A US Supreme Court review of Conrad Black's fraud convictions could open the floodgates to scores of white-collar criminal appeals and make it harder to prosecute corporate fraud, prosecutors are warning. The Conservative peer, for whom The Daily Telegraph was once the jewel in a global newspaper empire, takes his case to the highest court in the US this morning, in the hope of winning release from the six-and-a-half-year jail term he began last year.

Black's is one of a trio of cases being heard by the Supreme Court as it re-examines convictions based in part on a 1988 Congressional law that says shareholders and voters have the right to the "honest services" of the executives and politicians. Jeffrey Skilling, the chief executive of Enron, convicted of fraud over the 2001 collapse of the energy giant, will have his appeal heard by the Supreme Court in the new year.

Black lost control of his media empire, Hollinger International, in 2004 after a probe by shareholder representatives found he and associates had used the company as if it were a personal piggy bank, putting his lavish lifestyle on expenses and looting it of $400m.

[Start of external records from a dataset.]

Relaxed structures: Li2GeWO6

Biaxial strain was applied to Li2GeWO6 in the (10-10) plane. Positive strain is tensile. Indices refer to the conventional cell of the ordered crystal (R-3). The atoms and the rest of the lattice relaxed, so that the only stress is the imposed one.

Li2GeWO6 (R-3), relaxed in LDA (SIESTA):
{"group": "R-3", "cell": {"a": 4.998, "c": 13.017}, "sites": [["Ge", "3a", 0, 0, 0], ["Li", "6c", 0, 0, 0.2755], ["O", "18f", 0.0018, 0.6196, 0.2518], ["W", "3b", 0, 0, 0.5]]}

Li2GeWO6 (R-3), +1.2% biaxial strain in the (10-10) plane, relaxed in PBE (Quantum ESPRESSO):
{"group": "P-1", "cell": {"a": 5.057, "b": 5.057, "c": 5.319, "alpha": 62.04, "beta": 62.04, "gamma": 60.95}, "sites": [["Ge", "1a", 0, 0, 0], ["Li", "2i", 0.2768, 0.273, 0.175], ["O", "2i", 0.1382, 0.7464, 0.7532], ["O", "2i", 0.2533, 0.638, 0.2445], ["O", "2i", 0.3601, 0.1362, 0.7567], ["W", "1h", 0.5, 0.5, 0.5]]}

Li2GeWO6 (R-3), +1.2% biaxial strain in the (10-10) plane, relaxed in LDA (SIESTA):
{"group": "P-1", "cell": {"a": 4.984, "b": 4.984, "c": 5.234, "alpha": 62.03, "beta": 62.03, "gamma": 60.98}, "sites": [["Ge", "1a", 0, 0, 0], ["Li", "2i", 0.2742, 0.2785, 0.1706], ["O", "2i", 0.132, 0.3652, 0.7567], ["O", "2i", 0.2545, 0.8656, 0.2469], ["O", "2i", 0.3665, 0.7463, 0.7555], ["W", "1h", 0.5, 0.5, 0.5]]}

Li2GeWO6 (R-3), +2.4% biaxial strain in the (10-10) plane, relaxed in PBE (Quantum ESPRESSO):
{"group": "P-1", "cell": {"a": 5.048, "b": 5.048, "c": 5.348, "alpha": 62.64, "beta": 62.64, "gamma": 61.87}, "sites": [["Ge", "1a", 0, 0, 0], ["Li", "2i", 0.2728, 0.2792, 0.1716], ["O", "2i", 0.1377, 0.3574, 0.7583], ["O", "2i", 0.2548, 0.8581, 0.2484], ["O", "2i", 0.3611, 0.7464, 0.7552], ["W", "1h", 0.5, 0.5, 0.5]]}

Li2GeWO6 (R-3), +2.4% biaxial strain in the (10-10) plane, relaxed in LDA (SIESTA):
{"group": "P-1", "cell": {"a": 4.973, "b": 4.974, "c": 5.261, "alpha": 62.66, "beta": 62.66, "gamma": 61.93}, "sites": [["Ge", "1a", 0, 0, 0], ["Li", "2i", 0.2811, 0.2736, 0.1677], ["O", "2i", 0.1384, 0.7442, 0.7513], ["O", "2i", 0.2536, 0.6346, 0.2448], ["O", "2i", 0.3627, 0.1334, 0.7582], ["W", "1h", 0.5, 0.5, 0.5]]}

Li2GeWO6 (R-3), +3.6% biaxial strain in the (10-10) plane, relaxed in PBE (Quantum ESPRESSO):
{"group": "P-1", "cell": {"a": 5.041, "b": 5.042, "c": 5.381, "alpha": 63.2, "beta": 63.2, "gamma": 62.77}, "sites": [["Ge", "1a", 0, 0, 0], ["Li", "2i", 0.2816, 0.273, 0.1681], ["O", "2i", 0.1459, 0.7444, 0.7495], ["O", "2i", 0.254, 0.6391, 0.2454], ["O", "2i", 0.3545, 0.1392, 0.7604], ["W", "1h", 0.5, 0.5, 0.5]]}

Li2GeWO6 (R-3), +3.6% biaxial strain in the (10-10) plane, relaxed in LDA (SIESTA):
{"group": "P-1", "cell": {"a": 4.965, "b": 4.966, "c": 5.291, "alpha": 63.24, "beta": 63.24, "gamma": 62.85}, "sites": [["Ge", "1a", 0, 0, 0], ["Li", "2i", 0.2832, 0.2733, 0.1654], ["O", "2i", 0.1424, 0.7427, 0.7498], ["O", "2i", 0.2534, 0.6356, 0.2454], ["O", "2i", 0.3603, 0.1347, 0.7596], ["W", "1h", 0.5, 0.5, 0.5]]}

Li2GeWO6 (R-3), +3.6% biaxial strain in the (10-10) plane, other dimensions held, relaxed in PBE (Quantum ESPRESSO):
{"group": "P-1", "cell": {"a": 5.115, "b": 5.115, "c": 5.426, "alpha": 62.43, "beta": 62.43, "gamma": 61.77}, "sites": [["Ge", "1a", 0, 0, 0], ["Li", "2i", 0.2741, 0.278, 0.1728], ["O", "2i", 0.1434, 0.352, 0.7583], ["O", "2i", 0.2558, 0.8514, 0.2486], ["O", "2i", 0.3564, 0.7454, 0.7539], ["W", "1h", 0.5, 0.5, 0.5]]}

Li2GeWO6 (R-3), +3.6% biaxial strain in the (10-10) plane, other dimensions held, relaxed in LDA (SIESTA):
{"group": "P-1", "cell": {"a": 5.043, "b": 5.043, "c": 5.342, "alpha": 62.38, "beta": 62.38, "gamma": 61.77}, "sites": [["Ge", "1a", 0, 0, 0], ["Li", "2i", 0.2734, 0.2783, 0.1734], ["O", "2i", 0.1393, 0.3574, 0.7575], ["O", "2i", 0.2571, 0.8547, 0.2483], ["O", "2i", 0.36, 0.7458, 0.7534], ["W", "1h", 0.5, 0.5, 0.5]]}

Relaxed structures: AgCrS2

Biaxial strain was applied to AgCrS2 in the (0001) plane. Positive strain is tensile. The atoms and the rest of the lattice relaxed, so that the only stress is the imposed one.

AgCrS2 (R3m), spin-polarized, relaxed in PBE+U (VASP):
{"group": "R3m", "cell": {"a": 3.596, "c": 20.414}, "sites": [["Ag", "3a", 0, 0, 0.8464], ["Cr", "3a", 0, 0, 0.9993], ["S", "3a", 0, 0, 0.2653], ["S", "3a", 0, 0, 0.7277]]}

AgCrS2 (R3m), spin-polarized, relaxed in PBE (CP2K):
{"group": "R3m", "cell": {"a": 3.535, "c": 20.52}, "sites": [["Ag", "3a", 0, 0, 0.8456], ["Cr", "3a", 0, 0, 0.9993], ["S", "3a", 0, 0, 0.2674], ["S", "3a", 0, 0, 0.7263]]}

AgCrS2 (R3m), -2% biaxial strain in the (0001) plane, spin-polarized, relaxed in PBEsol (our DFT code):
{"group": "R3m", "cell": {"a": 3.406, "c": 20.32}, "sites": [["Ag", "3a", 0, 0, 0.8454], ["Cr", "3a", 0, 0, 0.9992], ["S", "3a", 0, 0, 0.2659], ["S", "3a", 0, 0, 0.728]]}

AgCrS2 (R3m), -2% biaxial strain in the (0001) plane, spin-polarized, relaxed in PBE+U (VASP):
{"group": "R3m", "cell": {"a": 3.524, "c": 20.697}, "sites": [["Ag", "3a", 0, 0, 0.1545], ["Cr", "3a", 0, 0, 0.0007], ["S", "3a", 0, 0, 0.2715], ["S", "3a", 0, 0, 0.7347]]}

AgCrS2 (R3m), -1% biaxial strain in the (0001) plane, spin-polarized, relaxed in PBEsol (our DFT code):
{"group": "R3m", "cell": {"a": 3.441, "c": 20.156}, "sites": [["Ag", "3a", 0, 0, 0.1541], ["Cr", "3a", 0, 0, 0.0009], ["S", "3a", 0, 0, 0.2724], ["S", "3a", 0, 0, 0.7341]]}

AgCrS2 (R3m), -1% biaxial strain in the (0001) plane, spin-polarized, relaxed in PBE+U (VASP):
{"group": "R3m", "cell": {"a": 3.56, "c": 20.555}, "sites": [["Ag", "3a", 0, 0, 0.1541], ["Cr", "3a", 0, 0, 0.0007], ["S", "3a", 0, 0, 0.2719], ["S", "3a", 0, 0, 0.7347]]}

AgCrS2 (R3m), +1% biaxial strain in the (0001) plane, spin-polarized, relaxed in PBEsol (our DFT code):
{"group": "R3m", "cell": {"a": 3.51, "c": 19.84}, "sites": [["Ag", "3a", 0, 0, 0.8469], ["Cr", "3a", 0, 0, 0.9989], ["S", "3a", 0, 0, 0.2659], ["S", "3a", 0, 0, 0.7268]]}

AgCrS2 (R3m), +1% biaxial strain in the (0001) plane, spin-polarized, relaxed in PBE+U (VASP):
{"group": "R3m", "cell": {"a": 3.632, "c": 20.278}, "sites": [["Ag", "3a", 0, 0, 0.8468], ["Cr", "3a", 0, 0, 0.9992], ["S", "3a", 0, 0, 0.2652], ["S", "3a", 0, 0, 0.7273]]}

AgCrS2 (R3m), +2% biaxial strain in the (0001) plane, spin-polarized, relaxed in PBEsol (our DFT code):
{"group": "R3m", "cell": {"a": 3.545, "c": 19.688}, "sites": [["Ag", "3a", 0, 0, 0.8474], ["Cr", "3a", 0, 0, 0.9989], ["S", "3a", 0, 0, 0.2659], ["S", "3a", 0, 0, 0.7264]]}

AgCrS2 (R3m), +2% biaxial strain in the (0001) plane, spin-polarized, relaxed in PBE+U (VASP):
{"group": "R3m", "cell": {"a": 3.668, "c": 20.142}, "sites": [["Ag", "3a", 0, 0, 0.8473], ["Cr", "3a", 0, 0, 0.9992], ["S", "3a", 0, 0, 0.2652], ["S", "3a", 0, 0, 0.7269]]}

AgCrS2 (R3m), +2% biaxial strain in the (0001) plane, spin-polarized, relaxed in r2SCAN (our DFT code):
{"group": "R3m", "cell": {"a": 3.599, "c": 20.116}, "sites": [["Ag", "3a", 0, 0, 0.8466], ["Cr", "3a", 0, 0, 0.9992], ["S", "3a", 0, 0, 0.2663], ["S", "3a", 0, 0, 0.7265]]}

AgCrS2 (R3m), +2% biaxial strain in the (0001) plane, spin-polarized, relaxed in PBE (CP2K):
{"group": "R3m", "cell": {"a": 3.606, "c": 20.231}, "sites": [["Ag", "3a", 0, 0, 0.1535], ["Cr", "3a", 0, 0, 0.0009], ["S", "3a", 0, 0, 0.2745], ["S", "3a", 0, 0, 0.7326]]}

AgCrS2 (R3m), +2% biaxial strain in the (0001) plane, other dimensions held, spin-polarized, relaxed in PBEsol (our DFT code):
{"group": "R3m", "cell": {"a": 3.545, "c": 19.996}, "sites": [["Ag", "3a", 0, 0, 0.8469], ["Cr", "3a", 0, 0, 0.9989], ["S", "3a", 0, 0, 0.2664], ["S", "3a", 0, 0, 0.7264]]}

AgCrS2 (R3m), +2% biaxial strain in the (0001) plane, other dimensions held, spin-polarized, relaxed in PBE+U (VASP):
{"group": "R3m", "cell": {"a": 3.668, "c": 20.414}, "sites": [["Ag", "3a", 0, 0, 0.8467], ["Cr", "3a", 0, 0, 0.9993], ["S", "3a", 0, 0, 0.2656], ["S", "3a", 0, 0, 0.727]]}

Relaxed crystal structures

MnRu3 (Pm-3m), relaxed in r2SCAN:
{"group": "Pm-3m", "cell": {"a": 3.789}, "sites": [["Mn", "1a", 0, 0, 0], ["Ru", "3c", 0, 0.5, 0.5]]}

FeRu3 (Pm-3m), relaxed in r2SCAN:
{"group": "Pm-3m", "cell": {"a": 3.753}, "sites": [["Fe", "1a", 0, 0, 0], ["Ru", "3c", 0, 0.5, 0.5]]}

HfRu3 (Pm-3m), relaxed in r2SCAN:
{"group": "Pm-3m", "cell": {"a": 3.923}, "sites": [["Hf", "1a", 0, 0, 0], ["Ru", "3c", 0, 0.5, 0.5]]}

MnRu3 (Pmmn), relaxed in r2SCAN:
{"group": "Pmmn", "origin": 1, "cell": {"a": 5.358, "b": 4.287, "c": 4.67}, "sites": [["Mn", "2a", 0, 0, 0.6654], ["Ru", "2b", 0, 0.5, 0.3373], ["Ru", "4f", 0.2509, 0, 0.163]]}

Relaxed structures: WRe

Biaxial strain was applied to WRe in the (100) plane. Positive strain is tensile. The atoms and the rest of the lattice relaxed, so that the only stress is the imposed one.

WRe (Cmmm), -2% biaxial strain in the (100) plane, relaxed in PBEsol (VASP):
{"group": "Cmmm", "cell": {"a": 3.191, "b": 4.347, "c": 4.307}, "sites": [["Re", "2c", 0, 0.5, 0.5], ["W", "2a", 0, 0, 0]]}

WRe (Cmmm), -2% biaxial strain in the (100) plane, relaxed in PBE (ABINIT):
{"group": "Cmmm", "cell": {"a": 3.216, "b": 4.386, "c": 4.345}, "sites": [["Re", "2c", 0, 0.5, 0.5], ["W", "2a", 0, 0, 0]]}

WRe (Cmmm), -2% biaxial strain in the (100) plane, relaxed in r2SCAN (GPAW):
{"group": "Cmmm", "cell": {"a": 3.198, "b": 4.356, "c": 4.323}, "sites": [["Re", "2c", 0, 0.5, 0.5], ["W", "2a", 0, 0, 0]]}

WRe (Cmmm), -1% biaxial strain in the (100) plane, relaxed in PBEsol (VASP):
{"group": "Cmmm", "cell": {"a": 3.151, "b": 4.391, "c": 4.351}, "sites": [["Re", "2c", 0, 0.5, 0.5], ["W", "2a", 0, 0, 0]]}

WRe (Cmmm), -1% biaxial strain in the (100) plane, relaxed in PBE (ABINIT):
{"group": "Cmmm", "cell": {"a": 3.178, "b": 4.431, "c": 4.389}, "sites": [["Re", "2c", 0, 0.5, 0.5], ["W", "2a", 0, 0, 0]]}

WRe (Cmmm), -1% biaxial strain in the (100) plane, relaxed in r2SCAN (GPAW):
{"group": "Cmmm", "cell": {"a": 3.164, "b": 4.401, "c": 4.367}, "sites": [["Re", "2c", 0, 0.5, 0.5], ["W", "2a", 0, 0, 0]]}

WRe (Cmmm), +1% biaxial strain in the (100) plane, relaxed in PBEsol (VASP):
{"group": "Cmmm", "cell": {"a": 3.081, "b": 4.48, "c": 4.439}, "sites": [["Re", "2c", 0, 0.5, 0.5], ["W", "2a", 0, 0, 0]]}

WRe (Cmmm), +1% biaxial strain in the (100) plane, relaxed in PBE (ABINIT):
{"group": "Cmmm", "cell": {"a": 3.108, "b": 4.52, "c": 4.478}, "sites": [["Re", "2c", 0, 0.5, 0.5], ["W", "2a", 0, 0, 0]]}

WRe (Cmmm), +1% biaxial strain in the (100) plane, relaxed in r2SCAN (GPAW):
{"group": "Cmmm", "cell": {"a": 3.1, "b": 4.49, "c": 4.456}, "sites": [["Re", "2c", 0, 0.5, 0.5], ["W", "2a", 0, 0, 0]]}

WRe (Cmmm), +2% biaxial strain in the (100) plane, relaxed in PBEsol (VASP):
{"group": "Cmmm", "cell": {"a": 3.045, "b": 4.524, "c": 4.483}, "sites": [["Re", "2c", 0, 0.5, 0.5], ["W", "2a", 0, 0, 0]]}

WRe (Cmmm), +2% biaxial strain in the (100) plane, relaxed in PBE (ABINIT):
{"group": "Cmmm", "cell": {"a": 3.075, "b": 4.565, "c": 4.522}, "sites": [["Re", "2c", 0, 0.5, 0.5], ["W", "2a", 0, 0, 0]]}

WRe (Cmmm), +2% biaxial strain in the (100) plane, relaxed in r2SCAN (GPAW):
{"group": "Cmmm", "cell": {"a": 3.068, "b": 4.534, "c": 4.5}, "sites": [["Re", "2c", 0, 0.5, 0.5], ["W", "2a", 0, 0, 0]]}

WRe (Cmmm), +2% biaxial strain in the (100) plane, other dimensions held, relaxed in PBEsol (VASP):
{"group": "Cmmm", "cell": {"a": 3.115, "b": 4.524, "c": 4.483}, "sites": [["Re", "2c", 0, 0.5, 0.5], ["W", "2a", 0, 0, 0]]}

WRe (Cmmm), +2% biaxial strain in the (100) plane, other dimensions held, relaxed in PBE (ABINIT):
{"group": "Cmmm", "cell": {"a": 3.142, "b": 4.565, "c": 4.522}, "sites": [["Re", "2c", 0, 0.5, 0.5], ["W", "2a", 0, 0, 0]]}

WRe (Cmmm), +2% biaxial strain in the (100) plane, other dimensions held, relaxed in r2SCAN (GPAW):
{"group": "Cmmm", "cell": {"a": 3.131, "b": 4.534, "c": 4.5}, "sites": [["Re", "2c", 0, 0.5, 0.5], ["W", "2a", 0, 0, 0]]}

Relaxed structures: Pb2SSe

One point defect at a time was put into Pb2SSe: S vacancy; Se-on-Pb antisite (next to 2 S and 4 Se); Se-on-Pb antisite (next to 4 S and 2 Se). The perfect cell has 32 atoms. Its lattice was held, and the atoms relaxed.

A neutral S vacancy in Pb2SSe (P4/mmm), 32-atom cell, relaxed in PBEsol (VASP):
31
Lattice="8.4974 -6.0043 0 0 6.0043 8.4974 -8.4974 -6.0043 0" pbc="T T T"
Pb 0.041 -6.45 1.017
Pb 0.008 -0.045 1.049
Pb -4.241 -6.001 1.052
Pb 4.264 -5.975 1.052
S -4.281 -2.984 1.085
S 4.213 -2.986 1.083
S 0.002 -2.826 1.056
Pb 2.136 -2.995 3.143
Se -2.103 -6.005 3.16
Se 2.11 -6.002 3.162
Pb -6.294 -2.975 3.151
Pb -2.111 -3.003 3.169
Se -2.133 -0.004 3.191
Se 2.134 0.011 3.187
Pb 6.303 -2.991 3.252
S 4.32 -2.998 5.235
Pb 0.005 -6.001 5.299
S -4.242 -2.995 5.3
S -0.027 -2.984 5.338
Pb -4.249 -0.021 5.306
Pb 0.005 0.029 5.291
Pb 4.264 -0.047 5.291
S -0.025 3.018 5.342
Pb -2.093 -2.975 7.352
Se -6.37 0.024 7.428
Se -2.104 0.003 7.445
Se 2.111 0.002 7.444
Se 6.368 0.011 7.421
Pb -2.086 3.01 7.419
Pb 2.096 3.021 7.46
Pb 1.989 -2.958 7.566

A neutral Se-on-Pb antisite (next to 2 S and 4 Se) in Pb2SSe (P4/mmm), 32-atom cell, spin-polarized, relaxed in PBEsol (VASP):
32
Lattice="8.4974 -6.0043 0 0 6.0043 8.4974 -8.4974 -6.0043 0" pbc="T T T"
S 0.029 -8.843 1.03
Pb 4.205 -5.999 1.041
S 0.029 -3.155 1.03
S -4.239 -2.995 1.05
S 4.258 -2.999 1.05
Pb -4.277 -5.999 1.077
Pb -0.006 -5.999 1.066
Se -0.212 0.005 1.271
Se -1.924 0.005 2.983
Se 2.061 0.005 3.126
Se -2.115 -5.999 3.175
Se 2.149 -5.999 3.196
Pb -6.429 -2.997 3.197
Pb -2.162 -3.029 3.221
Pb 2.068 -2.997 3.197
Pb 6.335 -2.965 3.221
Pb -0.017 -5.999 5.337
S -4.206 -2.984 5.266
S 0.01 -2.995 5.298
S 4.291 -3.011 5.266
Pb 4.245 0.005 5.311
S 0.01 3.005 5.298
Pb -4.371 0.005 5.43
Pb 0.018 0.005 5.352
Se -2.136 0.005 7.408
Se 2.146 0.005 7.411
Pb -2.137 -2.997 7.489
Pb 2.038 -3.002 7.519
Se -6.426 0.005 7.486
Se 6.431 0.005 7.496
Pb -2.137 3.007 7.489
Pb 2.038 3.012 7.519

A neutral Se-on-Pb antisite (next to 4 S and 2 Se) in Pb2SSe (P4/mmm), 32-atom cell, spin-polarized, relaxed in PBEsol (VASP):
{"group": "I4mm", "cell": {"a": 12.017, "c": 12.009}, "sites": [["Pb", "2a", 0, 0, 0.5729], ["Pb", "4b", 0, 0.5, 0.0609], ["Pb", "8c", 0.2487, 0.2487, 0.0624], ["Pb", "8d", 0, 0.2492, 0.8208], ["Pb", "8d", 0, 0.2534, 0.316], ["S", "8d", 0, 0.2485, 0.5563], ["S", "8d", 0, 0.26, 0.0584], ["Se", "2a", 0, 0, 0.087], ["Se", "2a", 0, 0, 0.2848], ["Se", "2a", 0, 0, 0.813], ["Se", "4b", 0, 0.5, 0.3074], ["Se", "8c", 0.2499, 0.2499, 0.3099]]}

Relaxed structures: β-In0.5Ga1.5O3/β-Al0.25Ga1.75O3 on β-In0.25Ga1.75O3(010)

Each layer is strained to the substrate's lattice, and an alloy is one ordered cell. In a superlattice, the layers' middles were held while the interfaces relaxed.

A superlattice of the two layers (Al4Ga45In7O84), relaxed in r2SCAN:
140
Lattice="5.861 0 0 -2.866 12.1013 0 0 0 21.5373" pbc="T T T"
Al 3.001 4.092 0.023
O 4.361 0.088 1.46
Ga 1.42 1.922 1.457
O 1.646 3.943 1.477
O 4.172 4.092 1.504
Ga -0.01 4.864 1.484
Ga 2.94 7.048 1.499
Ga 1.634 10.236 1.466
O -1.33 12.085 1.467
O -1.361 8.005 1.618
O 1.434 8.167 1.567
Ga 4.418 1.125 2.977
O 0.187 2.005 2.969
O 2.841 2.164 2.987
Al 3.015 4.116 3.004
O 0.07 5.964 2.965
O 2.877 5.992 2.999
Ga -0.033 7.941 3.018
O 0.186 10.003 2.977
O 2.826 10.192 2.981
Ga -1.391 11.025 2.975
O 4.346 0.061 4.482
Ga 1.423 1.946 4.482
O 1.651 3.969 4.482
O 4.196 4.103 4.482
Ga 0.004 4.911 4.482
Ga 2.962 7.093 4.482
O -1.277 7.988 4.482
O 1.385 8.133 4.482
Ga 1.594 10.186 4.482
O -1.335 12.087 4.482
Ga 4.413 1.128 5.975
O 0.181 2.007 5.975
O 2.842 2.172 5.975
Al 3.022 4.137 5.975
O 0.076 5.98 5.975
O 2.903 6.021 5.975
Ga -0.038 7.935 5.975
O 0.178 9.991 5.975
O 2.828 10.147 5.975
Ga -1.404 11.016 5.975
O 4.201 4.111 7.443
O -1.285 7.987 7.45
O 4.346 0.067 7.477
Ga 1.42 1.921 7.481
O 1.648 3.967 7.464
Ga 0.006 4.926 7.48
Ga 2.96 7.083 7.478
O 1.39 8.139 7.463
Ga 1.599 10.207 7.48
O -1.335 12.072 7.479
Al 3.011 4.105 8.903
Ga -0.028 7.979 8.92
Ga 4.404 1.116 8.99
O 0.189 1.949 8.985
O 2.834 2.143 8.958
O 0.094 6.013 8.974
O 2.892 6.011 8.985
O 0.186 10.012 8.967
O 2.821 10.179 8.987
Ga -1.4 11.016 8.99
O 4.272 4.05 10.286
O -1.316 8.047 10.35
O 1.598 3.904 10.356
Ga 0.021 4.9 10.439
Ga 2.962 7.147 10.441
O 1.425 8.199 10.4
O 4.358 0.07 10.507
Ga 1.379 1.879 10.514
Ga 1.63 10.236 10.515
O -1.351 12.051 10.512
O 2.763 1.97 12.042
In 3.032 4.129 11.986
O 0.069 5.821 12.048
In -0.024 7.959 12
O 0.239 10.132 12.043
Ga 4.394 1.052 12.065
O 0.159 1.934 12.058
O 2.905 6.253 12.063
O 2.841 10.189 12.061
Ga -1.387 11.055 12.065
O 4.371 0.077 13.628
Ga 1.333 1.838 13.635
O 1.547 3.832 13.609
O 4.342 3.961 13.608
Ga 0.031 4.877 13.635
Ga 2.967 7.215 13.635
O -1.344 8.132 13.609
O 1.454 8.268 13.614
Ga 1.666 10.267 13.631
O -1.372 12.029 13.629
Ga 4.378 1.039 15.206
O 0.157 1.88 15.206
O 2.744 1.935 15.206
In 3 4.091 15.206
O 0.096 5.867 15.206
O 2.899 6.234 15.206
In -0.005 8.01 15.206
O 0.251 10.167 15.206
O 2.838 10.221 15.206
Ga -1.383 11.062 15.206
O 4.37 0.085 16.789
Ga 1.321 1.815 16.789
O 1.527 3.826 16.789
O 4.348 3.974 16.789
Ga 0.028 4.9 16.789
Ga 2.967 7.202 16.789
O -1.353 8.127 16.789
O 1.468 8.275 16.789
Ga 1.674 10.287 16.789
O -1.375 12.016 16.789
O 2.864 6.211 18.34
Ga 4.395 1.048 18.363
O 0.156 1.937 18.372
O 2.757 1.953 18.371
In 3.024 4.098 18.418
O 0.044 5.81 18.398
In -0.015 7.967 18.385
O 0.248 10.145 18.377
O 2.841 10.23 18.36
Ga -1.374 11.059 18.366
O 4.371 0.091 19.936
Ga 1.372 1.879 19.928
O -1.399 8.074 19.947
Ga 1.665 10.262 19.922
O -1.351 12.063 19.92
Ga 0.001 4.829 19.984
Ga 2.937 7.103 19.961
O 1.463 8.229 19.951
O 1.597 3.877 20.069
O 4.233 4.025 20.145
Ga 4.404 1.12 21.469
O 0.192 1.947 21.473
O 2.829 2.135 21.504
O 0.078 5.869 21.485
O 2.887 6.026 21.475
In -0.048 7.972 21.533
O 0.235 10.133 21.481
O 2.85 10.194 21.472
Ga -1.388 11.072 21.469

A jury found that about $32.2m of that money was taken in outright fraud.

Black's lawyers argue that the law on honest services is exceptionally vague, and that prosecutors in his case should not have relied upon it because, they say, Hollinger did not suffer any economic harm. But prosecutors said that agreeing with Black's lawyers would emasculate fraud laws, and free executives to act in ways that "courts have universally characterised as the 'core misconduct' covered by the statute – cases involving legislative votes or bureaucratic decisions paid for by bribes or based on a public official's undisclosed conflict of interest".

Black and his associates cooked up a scheme to pay themselves $5.5m by signing a "non-compete" agreement with Hollinger which promised they would not to set up a new newspaper in the tiny mountain town of Mammoth in California. They would hardly have been tempted to, since they already owned the one existing paper there. A jury decided – and an appeals court panel agreed – that Black used the sham agreement to defraud Hollinger, by hiding what was effectively a big bonus.

CCTV footage also showed Black, with his personal assistant and chauffeur, loading 13 boxes of documents into his limousine on the same day he was told to hand over documents to US regulators. That resulted in a conviction for obstruction of justice.